5. The Old Testament positively pictures believing marriages.

Positively, Proverbs 31 calls the young man to look out for a woman of noble character. The climax of the poem, and the source of everything noble about her, is reached in verse 30:

Charm is deceptive, and beauty is fleeting;
but a woman who fears the Lord is to be praised.

What is it that would most attract you to a potential spouse: charm, beauty or fear of the Lord? If you marry a non-Christian, there can only be there first two: deceptive charm or fleeting beauty.

Ruth and Boaz is among the most beautiful pictures of believers marrying. He provides and protects; she trusts and takes godly initiative.

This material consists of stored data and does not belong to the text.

F40 -0.00199 -0.00219 0.00714
Sb1 -0.00046 0.00000 -0.00133
Ta1 -0.00885 0.00000 0.00833
Bi1 0.00902 0.00000 -0.01954
Bi2 0.06556 0.00000 0.25738
Bi3 0.00162 -0.00176 -0.00390
Bi4 0.00162 0.00176 -0.00390
Bi5 -0.00297 -0.00017 0.00690
Bi6 -0.00297 0.00017 0.00690

F36 moved by 0.00271 0.00000 -0.01475
F1 0.00041 0.00065 -0.00131
F2 -0.00420 0.00270 0.00259
F3 -0.00033 0.00044 0.00158
F4 0.00008 -0.00001 -0.00188
F5 -0.00024 0.00035 -0.00178
F6 -0.00032 -0.00053 0.00113
F7 -0.00217 -0.00309 -0.00595
F8 0.00006 -0.00279 -0.00421
F9 -0.00024 -0.00035 -0.00178
F10 0.00001 -0.00029 -0.00036
F11 -0.00055 -0.00040 -0.00010
F12 0.00008 0.00001 -0.00188
F13 0.00084 0.00014 -0.00130
F14 -0.00242 0.00000 -0.00070
F15 -0.00046 0.00000 -0.00333
F16 0.00156 0.00000 -0.00104
F17 -0.00377 -0.00069 -0.00007
F18 0.00041 -0.00065 -0.00131
F19 -0.00217 0.00309 -0.00595
F20 0.00122 0.00011 -0.00017
F21 0.00050 -0.00111 0.00125
F22 -0.00055 0.00040 -0.00010
F23 0.00122 -0.00011 -0.00017
F24 -0.00063 0.00004 0.00153
F25 0.00357 0.00000 0.00211
F26 -0.00019 0.00000 -0.00281
F27 0.00001 0.00029 -0.00036
F28 0.00025 -0.00104 0.00139
F29 -0.00032 0.00053 0.00113
F30 0.00025 0.00104 0.00139
F31 0.00050 0.00111 0.00125
F32 -0.00033 -0.00044 0.00158
F33 0.00692 0.00000 -0.00456
F34 -0.00377 0.00069 -0.00007
F35 0.00085 0.00000 0.00027
F36 0.07641 0.00000 0.28815
F37 -0.00420 -0.00270 0.00259
F38 0.00084 -0.00014 -0.00130
F39 -0.00063 -0.00004 0.00153
F40 0.00006 0.00279 -0.00421
Sb1 -0.00151 0.00000 0.00493
Ta1 0.00677 0.00000 -0.00470
Bi1 -0.00509 0.00000 0.01613
Bi2 -0.07146 0.00000 -0.27284
Bi3 0.00011 -0.00069 0.00381
Bi4 0.00011 0.00069 0.00381
Bi5 0.00124 0.00089 -0.00692
Bi6 0.00124 -0.00089 -0.00692

Sb1 moved by 0.00831 -0.01249 -0.00001
F1 -0.01307 -0.00603 0.00448
F2 0.00082 -0.00302 -0.00161
F3 0.00030 0.00042 0.00057
F4 -0.00438 0.01160 -0.00126
F5 -0.00822 0.00973 -0.00289
F6 -0.00001 -0.00011 0.00004
F7 -0.00270 0.00053 0.00006
F8 -0.00295 0.00027 -0.00028
F9 0.00320 0.00194 0.00010
F10 0.00215 0.00149 -0.00038
F11 0.00601 0.00521 0.00162
F12 0.00280 0.00233 -0.00123
F13 -0.05182 -0.10354 0.02845
F14 -0.00544 -0.00149 -0.00457
F15 -0.00653 -0.00158 -0.00487
F16 0.00520 -0.00254 0.00409
F17 0.00049 -0.00250 -0.00007
F18 -0.00055 0.00154 -0.00040
F19 -0.00474 -0.00173 0.00125
F20 0.00983 -0.01480 0.00136
F21 0.00313 0.00093 0.00004
F22 -0.00818 0.01363 -0.00297
F23 0.06444 -0.05636 -0.02340
F24 0.00022 -0.00126 0.00146
F25 0.00387 -0.00256 0.00586
F26 0.03293 -0.02175 0.05042
F27 -0.00419 0.00648 0.00570
F28 0.00343 -0.00009 0.00635
F29 -0.00105 0.00127 0.00091
F30 -0.00309 0.00440 -0.00898
F31 -0.00387 0.00512 0.00106
F32 0.00068 0.00240 -0.00112
F33 -0.00153 -0.00067 0.00044
F34 0.00126 -0.00038 -0.00122
F35 0.06381 -0.02016 0.08894
F36 -0.00026 -0.00028 -0.00103
F37 -0.00279 -0.00051 -0.00166
F38 0.21122 -0.26547 -0.08517
F39 0.00340 -0.00407 -0.00149
F40 -0.00212 -0.00093 0.00053
Sb1 -0.35609 0.54317 -0.05548
Ta1 -0.01242 0.00896 -0.00584
Bi1 0.01880 0.00718 0.00477
Bi2 0.01315 0.00518 0.00536
Bi3 -0.02544 -0.02512 0.00457
Bi4 0.07007 -0.08873 -0.01652
Bi5 0.00770 -0.00817 0.00963
Bi6 -0.00744 0.00006 -0.00559

Sb1 moved by -0.00831 0.01249 0.00001
F1 0.01102 0.00426 -0.00457
F2 -0.00233 0.00280 0.00070
F3 0.00084 -0.00145 -0.00106
F4 0.00385 -0.01214 -0.00019
F5 0.00826 -0.00897 0.00180
F6 -0.00086 -0.00057 0.00018
F7 0.00082 0.00032 0.00046
F8 0.00106 -0.00095 0.00307
F9 -0.00315 -0.00269 -0.00129
F10 -0.00217 -0.00203 0.00056
F11 -0.00707 -0.00646 -0.00069
F12 -0.00334 -0.00186 -0.00029
F13 0.05121 0.10383 -0.02960
F14 0.00454 0.00145 0.00387
F15 0.00613 0.00165 0.00419
F16 -0.00247 0.00251 -0.00633
F17 -0.00066 0.00069 -0.00024
F18 -0.00143 0.00021 0.00028
F19 0.00293 0.00091 -0.00074
F20 -0.00769 0.01502 -0.00077
F21 -0.00226 -0.00249 0.00025
F22 0.00703 -0.01252 0.00400
F23 -0.05228 0.04678 0.01929
F24 0.00056 0.00287 -0.00047
F25 -0.00068 0.00260 -0.00814
F26 -0.03155 0.02103 -0.05201
F27 0.00412 -0.00591 -0.00558
F28 -0.00296 -0.00111 -0.00570
F29 0.00017 -0.00059 -0.00069
F30 0.00362 -0.00316 0.00950
F31 0.00472 -0.00358 -0.00083
F32 0.00049 -0.00135 0.00061
F33 0.00004 0.00067 0.00075
F34 -0.00144 0.00221 0.00090
F35 -0.06265 0.02140 -0.08768
F36 0.00100 0.00029 -0.00140
F37 0.00120 0.00068 0.00075
F38 -0.22970 0.28937 0.09316
F39 -0.00258 0.00240 0.00245
F40 0.00018 0.00165 0.00224
Sb1 0.36449 -0.55799 0.05259
Ta1 0.01011 -0.00895 0.00939
Bi1 -0.01498 -0.00721 -0.00816
Bi2 -0.01116 -0.00517 -0.00243
Bi3 0.02689 0.02233 -0.00456
Bi4 -0.06812 0.09111 0.01612
Bi5 -0.00944 0.00891 -0.00936
Bi6 0.00570 -0.00078 0.00569

Sb1 moved by -0.00271 0.00000 0.01475
F1 0.00348 0.00179 -0.00156
F2 -0.00423 -0.00017 -0.00172
F3 0.00130 -0.00149 -0.00287
F4 0.00007 -0.00432 0.00198
F5 0.00357 -0.00197 0.00644
F6 -0.00089 -0.00006 -0.00407
F7 0.00107 0.00020 0.00056
F8 -0.00451 -0.00027 -0.00011
F9 0.00357 0.00197 0.00644
F10 0.00052 0.00110 -0.00333
F11 -0.00401 -0.00394 0.00352
F12 0.00007 0.00432 0.00198
F13 -0.07868 -0.09427 0.06109
F14 -0.00259 0.00000 0.00464
F15 -0.00103 0.00000 0.00550
F16 -0.00324 0.00000 -0.02247
F17 0.00278 0.00170 -0.00748
F18 0.00348 -0.00179 -0.00156
F19 0.00107 -0.00020 0.00056
F20 -0.02759 -0.02045 0.03252
F21 0.00095 0.00008 -0.00149
F22 -0.00401 0.00394 0.00352
F23 -0.02759 0.02045 0.03252
F24 0.00233 0.00145 -0.00627
F25 0.00148 0.00000 -0.03012
F26 0.08661 0.00000 0.30043
F27 0.00052 -0.00110 -0.00333
F28 -0.00195 -0.00527 -0.00306
F29 -0.00089 0.00006 -0.00407
F30 -0.00195 0.00527 -0.00306
F31 0.00095 -0.00008 -0.00149
F32 0.00130 0.00149 -0.00287
F33 -0.00206 0.00000 -0.00364
F34 0.00278 -0.00170 -0.00748
F35 0.13425 0.00000 0.26395
F36 -0.00007 0.00000 -0.00451
F37 -0.00423 0.00017 -0.00172
F38 -0.07868 0.09427 0.06109
F39 0.00233 -0.00145 -0.00627
F40 -0.00451 0.00027 -0.00011
Sb1 0.01760 0.00000 -0.76657
Ta1 -0.00356 0.00000 0.07773
Bi1 0.00966 0.00000 0.00275
Bi2 0.00502 0.00000 0.00056
Bi3 -0.01751 -0.02706 -0.00513
Bi4 -0.01751 0.02706 -0.00513
Bi5 0.00228 -0.00610 0.01684
Bi6 0.00228 0.00610 0.01684

Sb1 moved by 0.00271 0.00000 -0.01475
F1 -0.00550 -0.00353 0.00141
F2 0.00265 -0.00001 0.00085
F3 -0.00014 0.00045 0.00238
F4 -0.00059 0.00383 -0.00351
F5 -0.00352 0.00275 -0.00758
F6 0.00000 -0.00062 0.00427
F7 -0.00289 0.00065 0.00000
F8 0.00263 -0.00045 0.00285
F9 -0.00352 -0.00275 -0.00758
F10 -0.00058 -0.00170 0.00342
F11 0.00287 0.00270 -0.00269
F12 -0.00059 -0.00383 -0.00351
F13 0.07806 0.09167 -0.06368
F14 0.00174 0.00000 -0.00523
F15 0.00051 0.00000 -0.00629
F16 0.00584 0.00000 0.02040
F17 -0.00293 -0.00345 0.00719
F18 -0.00550 0.00353 0.00141
F19 -0.00289 -0.00065 0.00000
F20 0.03155 0.02264 -0.03232
F21 -0.00008 -0.00159 0.00178
F22 0.00287 -0.00270 -0.00269
F23 0.03155 -0.02264 -0.03232
F24 -0.00166 0.00002 0.00726
F25 0.00183 0.00000 0.02736
F26 -0.09610 0.00000 -0.32610
F27 -0.00058 0.00170 0.00342
F28 0.00248 0.00403 0.00382
F29 0.00000 0.00062 0.00427
F30 0.00248 -0.00403 0.00382
F31 -0.00008 0.00159 0.00178
F32 -0.00014 -0.00045 0.00238
F33 0.00054 0.00000 0.00478
F34 -0.00293 0.00345 0.00719
F35 -0.12069 0.00000 -0.24764
F36 0.00084 0.00000 0.00211
F37 0.00265 0.00001 0.00085
F38 0.07806 -0.09167 -0.06368
F39 -0.00166 -0.00002 0.00726
F40 0.00263 0.00045 0.00285
Sb1 -0.02199 0.00000 0.78050
Ta1 0.00141 0.00000 -0.07407
Bi1 -0.00590 0.00000 -0.00586
Bi2 -0.00309 0.00000 0.00213
Bi3 0.01911 0.02456 0.00532
Bi4 0.01911 -0.02456 0.00532
Bi5 -0.00394 0.00673 -0.01681
Bi6 -0.00394 -0.00673 -0.01681

Ta1 moved by 0.00831 -0.01249 -0.00001
F1 -0.00371 -0.00092 -0.00172
F2 -0.00132 0.00114 -0.00044
F3 0.00432 0.00205 -0.00049
F4 -0.00032 0.00199 -0.00170
F5 -0.00070 0.00161 0.00038
F6 0.00317 0.00277 0.00136
F7 -0.00216 -0.00124 -0.00080
F8 -0.00597 -0.00219 0.00287
F9 0.00042 -0.00006 -0.00102
F10 0.00375 -0.00009 0.00629
F11 0.00245 0.00136 -0.00004
F12 -0.00028 0.00115 -0.00001
F13 0.00139 -0.00209 0.00014
F14 -0.00142 -0.00068 -0.00064
F15 -0.00105 -0.00046 -0.00016
F16 0.07470 -0.00955 0.09822
F17 -0.06484 -0.11554 0.03728
F18 0.00003 -0.00193 -0.00122
F19 -0.00351 0.00031 -0.00174
F20 0.00144 -0.00184 0.00099
F21 0.00739 0.00569 0.00201
F22 -0.00566 0.00605 0.00206
F23 0.00456 -0.00357 -0.00198
F24 0.01712 0.00019 -0.00237
F25 0.02231 -0.01142 0.03555
F26 0.00309 -0.00281 0.00352
F27 -0.00420 0.00495 -0.00978
F28 0.00276 0.00125 -0.00016
F29 -0.00982 0.01131 -0.00301
F30 -0.00421 0.00714 0.00647
F31 -0.00730 0.01506 -0.00427
F32 -0.00441 0.01460 -0.00144
F33 -0.00642 -0.00154 -0.00340
F34 0.24176 -0.30082 -0.10439
F35 0.00340 -0.00239 0.00300
F36 -0.00758 -0.00222 -0.00702
F37 -0.01365 -0.00545 0.00422
F38 0.00169 -0.00035 -0.00139
F39 0.02319 -0.01596 -0.00614
F40 -0.00264 0.00012 0.00117
Sb1 -0.01227 0.00897 -0.00169
Ta1 -0.34290 0.51827 -0.05102
Bi1 0.01738 0.00665 0.00195
Bi2 0.02053 0.00761 0.00957
Bi3 -0.00684 -0.00108 -0.00474
Bi4 0.01168 -0.01114 0.01007
Bi5 0.07527 -0.09837 -0.01765
Bi6 -0.03065 -0.02658 0.00332

Ta1 moved by -0.00831 0.01249 0.00001
F1 0.00158 -0.00093 0.00161
F2 -0.00017 -0.00139 -0.00048
F3 -0.00321 -0.00308 0.00000
F4 -0.00015 -0.00242 0.00016
F5 0.00068 -0.00083 -0.00162
F6 -0.00399 -0.00343 -0.00110
F7 0.00026 0.00208 0.00131
F8 0.00411 0.00151 -0.00014
F9 -0.00044 -0.00073 -0.00023
F10 -0.00389 -0.00053 -0.00616
F11 -0.00363 -0.00268 0.00094
F12 -0.00022 -0.00070 -0.00151
F13 -0.00062 0.00170 -0.00153
F14 0.00058 0.00068 -0.00001
F15 0.00052 0.00047 -0.00063
F16 -0.07344 0.01168 -0.09992
F17 0.06279 0.11505 -0.03709
F18 -0.00207 0.00371 0.00111
F19 0.00165 -0.00112 0.00228
F20 0.00085 0.00229 -0.00048
F21 -0.00641 -0.00718 -0.00170
F22 0.00448 -0.00476 -0.00125
F23 -0.00222 0.00307 0.00245
F24 -0.01699 0.00104 0.00370
F25 -0.01871 0.01155 -0.03511
F26 -0.00269 0.00285 -0.00644
F27 0.00411 -0.00427 0.00976
F28 -0.00217 -0.00238 0.00087
F29 0.00900 -0.01066 0.00343
F30 0.00472 -0.00599 -0.00586
F31 0.00815 -0.01370 0.00473
F32 0.00552 -0.01367 0.00105
F33 0.00486 0.00150 0.00454
F34 -0.26401 0.32981 0.11556
F35 -0.00158 0.00236 -0.00199
F36 0.00846 0.00231 0.00473
F37 0.01210 0.00571 -0.00511
F38 -0.00093 0.00075 -0.00001
F39 -0.01546 0.00806 0.00388
F40 0.00068 0.00062 0.00161
Sb1 0.01025 -0.00894 0.00533
Ta1 0.35876 -0.54161 0.04254
Bi1 -0.01351 -0.00667 -0.00516
Bi2 -0.01842 -0.00764 -0.00682
Bi3 0.00858 -0.00140 0.00467
Bi4 -0.00996 0.01365 -0.00993
Bi5 -0.07646 0.09859 0.01717
Bi6 0.02864 0.02571 -0.00316

Ta1 moved by -0.00271 0.00000 0.01475
F1 -0.00518 -0.00035 -0.00184
F2 0.00414 -0.00304 -0.00196
F3 0.00062 0.00397 0.00330
F4 0.00056 0.00088 -0.00392
F5 -0.00051 0.00012 -0.00565
F6 0.00361 0.00173 0.00924
F7 -0.00581 0.00014 -0.00177
F8 0.00156 -0.00008 0.00163
F9 -0.00051 -0.00012 -0.00565
F10 -0.00251 -0.00572 -0.00382
F11 0.00030 0.00062 -0.00180
F12 0.00056 -0.00088 -0.00392
F13 0.00252 0.00083 -0.01178
F14 -0.00223 0.00000 -0.00584
F15 -0.00071 0.00000 -0.00465
F16 0.12945 0.00000 0.21089
F17 -0.09411 -0.11523 0.06986
F18 -0.00518 0.00035 -0.00184
F19 -0.00581 -0.00014 -0.00177
F20 0.00280 0.00009 -0.00845
F21 -0.00385 -0.00542 0.00373
F22 0.00030 -0.00062 -0.00180
F23 0.00280 -0.00009 -0.00845
F24 -0.01355 -0.00734 0.02475
F25 0.08440 0.00000 0.31590
F26 0.00251 0.00000 -0.02532
F27 -0.00251 0.00572 -0.00382
F28 0.00095 0.00118 -0.00402
F29 0.00361 -0.00173 0.00924
F30 0.00095 -0.00118 -0.00402
F31 -0.00385 0.00542 0.00373
F32 0.00062 -0.00397 0.00330
F33 -0.00383 0.00000 0.00612
F34 -0.09411 0.11523 0.06986
F35 0.00282 0.00000 -0.01546
F36 -0.00127 0.00000 0.00640
F37 0.00414 0.00304 -0.00196
F38 0.00252 -0.00083 -0.01178
F39 -0.01355 0.00734 0.02475
F40 0.00156 0.00008 0.00163
Sb1 -0.01060 0.00000 0.07631
Ta1 0.02871 0.00000 -0.72945
Bi1 0.00746 0.00000 -0.00182
Bi2 0.01408 0.00000 0.00740
Bi3 0.00414 0.00722 0.02006
Bi4 0.00414 -0.00722 0.02006
Bi5 -0.02111 0.02723 -0.00780
Bi6 -0.02111 -0.02723 -0.00780

Ta1 moved by 0.00271 0.00000 -0.01475
F1 0.00309 -0.00150 0.00179
F2 -0.00568 0.00279 0.00101
F3 0.00049 -0.00500 -0.00381
F4 -0.00104 -0.00133 0.00243
F5 0.00048 0.00066 0.00442
F6 -0.00444 -0.00242 -0.00895
F7 0.00402 0.00070 0.00227
F8 -0.00346 -0.00064 0.00117
F9 0.00048 -0.00066 0.00442
F10 0.00245 0.00507 0.00407
F11 -0.00147 -0.00190 0.00271
F12 -0.00104 0.00133 0.00243
F13 -0.00177 -0.00115 0.01047
F14 0.00137 0.00000 0.00518
F15 0.00021 0.00000 0.00393
F16 -0.11562 0.00000 -0.20071
F17 0.09221 0.11073 -0.07165
F18 0.00309 0.00150 0.00179
F19 0.00402 -0.00070 0.00227
F20 -0.00065 0.00020 0.00900
F21 0.00476 0.00397 -0.00353
F22 -0.00147 0.00190 0.00271
F23 -0.00065 -0.00020 0.00900
F24 0.01485 0.00950 -0.02382
F25 -0.09077 0.00000 -0.34276
F26 -0.00200 0.00000 0.02189
F27 0.00245 -0.00507 0.00407
F28 -0.00042 -0.00237 0.00466
F29 -0.00444 0.00242 -0.00895
F30 -0.00042 0.00237 0.00466
F31 0.00476 -0.00397 -0.00353
F32 0.00049 0.00500 -0.00381
F33 0.00235 0.00000 -0.00492
F34 0.09221 -0.11073 -0.07165
F35 -0.00112 0.00000 0.01670
F36 0.00200 0.00000 -0.00889
F37 -0.00568 -0.00279 0.00101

It’s a wonderful love story of how a woman who has come under the wings of the Lord comes within the love of a godly man.

6. New Testament texts imply the prohibition to marry unbelievers remains.

In the New Testament, there are a number of asides that make it clear this Old Testament prohibition still stands.

A woman is bound to her husband as long as he lives. But if her husband dies, she is free to marry anyone she wishes, but he must belong to the Lord. (1 Corinthians 7:39)

Do not be yoked together with unbelievers. For what do righteousness and wickedness have in common? Or what fellowship can light have with darkness? (2 Corinthians 6:14)

Though this second verse isn’t explicitly about marriage and offers a more general principle that the church should keep itself disentangled from fellowship with pagans, what closer fellowship would one desire than the fellowship with one’s spouse? Does one want a marriage that’s not a fellowship? In reality, it will end up being a “fellowship” or “partnership” in something but it will not be a partnership in the gospel, and therefore it will tend to entangle the believer in precisely the way 2 Corinthians 6:14 warns against.

Don’t we have the right to take a believing wife along with us, as do the other apostles and the Lord’s brothers and Cephas? (1 Corinthians 9:5)

This suggests that having an unbelieving wife would at least disqualify from ministry. If you ever aspired to be an elder in a church, then to marry a non-Christian would disqualify you.

Those who demand New Testament evidence for the prohibition of intermarriage with unbelievers will find these texts. Simultaneously, they will not find a single verse even suggesting that the Old Testament prohibition of such intermarriage is lifted for the New Testament believer.

7. A clearer positive vision for marriage revealed in the New Testament.

The New Testament then gives a clearer revelation of marriage: It’s a partnership that pictures the redeeming love of Christ for his church. The whole point of marriage is to picture the gospel (Eph. 5:21–33; Rev. 21:9–27). Beyond that, it pictures the very relationship between the Father and the Son (1 Cor. 11:3).

To marry a non-Christian is like two artists trying to paint two different pictures on the same canvas. You’re trying to paint a picture of Jesus and the church, but your spouse is trying to paint something entirely different.

Or, to take a musical analogy, it would be a partnership where one person is trying to sing one song, and the other is trying to sing an entirely different one. You sing: “I want this song to be about Jesus,” while your spouse sings, “It’s just you and me.” There can be no ultimate harmony.

When a believer decides to marry a non-Christian—either through former disobedience, their own conversion or their spouse’s apostasy after marriage—that’s the painful, discordant, but ultimately God-glorifying song that must be sung. But it isn’t the song marriage was designed for, and not one a Christian should deliberately seek to write.

What’s the purpose of the life of a believer? Jesus tells us in John 17: “Now this is eternal life: that they know you, the only true God, and Jesus Christ, whom you have sent.”

The believer lives to know—and in knowing, to love, honor, worship and follow—God through his Son Jesus Christ.

It’s far better to live without a spouse and within the company of the church, than with someone who is living for a life that’s not eternal.